## Task to complete
The answer should be a single number: how many lines of the entries below hold the word "diffraction".
Task inputs: Begin
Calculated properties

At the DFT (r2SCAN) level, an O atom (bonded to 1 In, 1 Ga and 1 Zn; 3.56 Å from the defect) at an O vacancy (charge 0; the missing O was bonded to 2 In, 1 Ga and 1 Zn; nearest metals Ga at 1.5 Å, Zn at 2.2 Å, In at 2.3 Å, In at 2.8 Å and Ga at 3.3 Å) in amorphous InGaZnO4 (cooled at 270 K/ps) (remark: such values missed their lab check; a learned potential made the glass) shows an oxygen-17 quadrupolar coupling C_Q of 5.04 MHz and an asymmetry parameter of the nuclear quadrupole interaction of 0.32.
Task inputs: End
Task inputs: Begin
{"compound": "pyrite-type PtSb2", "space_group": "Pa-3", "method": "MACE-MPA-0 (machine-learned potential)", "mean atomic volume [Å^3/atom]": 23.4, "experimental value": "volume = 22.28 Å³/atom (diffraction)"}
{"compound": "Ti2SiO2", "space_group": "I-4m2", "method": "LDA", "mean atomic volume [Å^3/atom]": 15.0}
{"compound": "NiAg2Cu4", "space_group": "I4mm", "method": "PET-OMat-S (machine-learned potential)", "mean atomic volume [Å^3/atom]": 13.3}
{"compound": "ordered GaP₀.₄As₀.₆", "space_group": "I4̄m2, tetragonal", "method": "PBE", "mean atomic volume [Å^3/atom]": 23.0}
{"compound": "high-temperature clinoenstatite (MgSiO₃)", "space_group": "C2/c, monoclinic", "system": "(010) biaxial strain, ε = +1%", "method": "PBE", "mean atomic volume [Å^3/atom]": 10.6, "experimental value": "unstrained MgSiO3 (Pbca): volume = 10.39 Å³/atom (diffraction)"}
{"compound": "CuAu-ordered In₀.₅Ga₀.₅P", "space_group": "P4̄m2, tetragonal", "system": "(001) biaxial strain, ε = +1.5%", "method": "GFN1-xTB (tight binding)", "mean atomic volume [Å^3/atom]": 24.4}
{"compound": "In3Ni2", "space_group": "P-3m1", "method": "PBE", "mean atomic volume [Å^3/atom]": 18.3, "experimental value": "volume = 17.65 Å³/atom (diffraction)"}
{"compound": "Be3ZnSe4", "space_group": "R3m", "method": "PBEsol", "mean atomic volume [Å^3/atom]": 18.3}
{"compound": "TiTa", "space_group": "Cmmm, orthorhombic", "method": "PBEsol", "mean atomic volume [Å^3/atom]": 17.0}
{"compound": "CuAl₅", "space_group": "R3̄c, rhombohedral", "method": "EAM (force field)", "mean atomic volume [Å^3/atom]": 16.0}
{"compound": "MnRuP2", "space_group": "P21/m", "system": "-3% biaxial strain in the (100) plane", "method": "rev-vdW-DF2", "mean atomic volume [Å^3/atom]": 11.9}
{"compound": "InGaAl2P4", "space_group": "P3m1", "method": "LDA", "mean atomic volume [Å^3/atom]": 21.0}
Task inputs: End
## Result below
3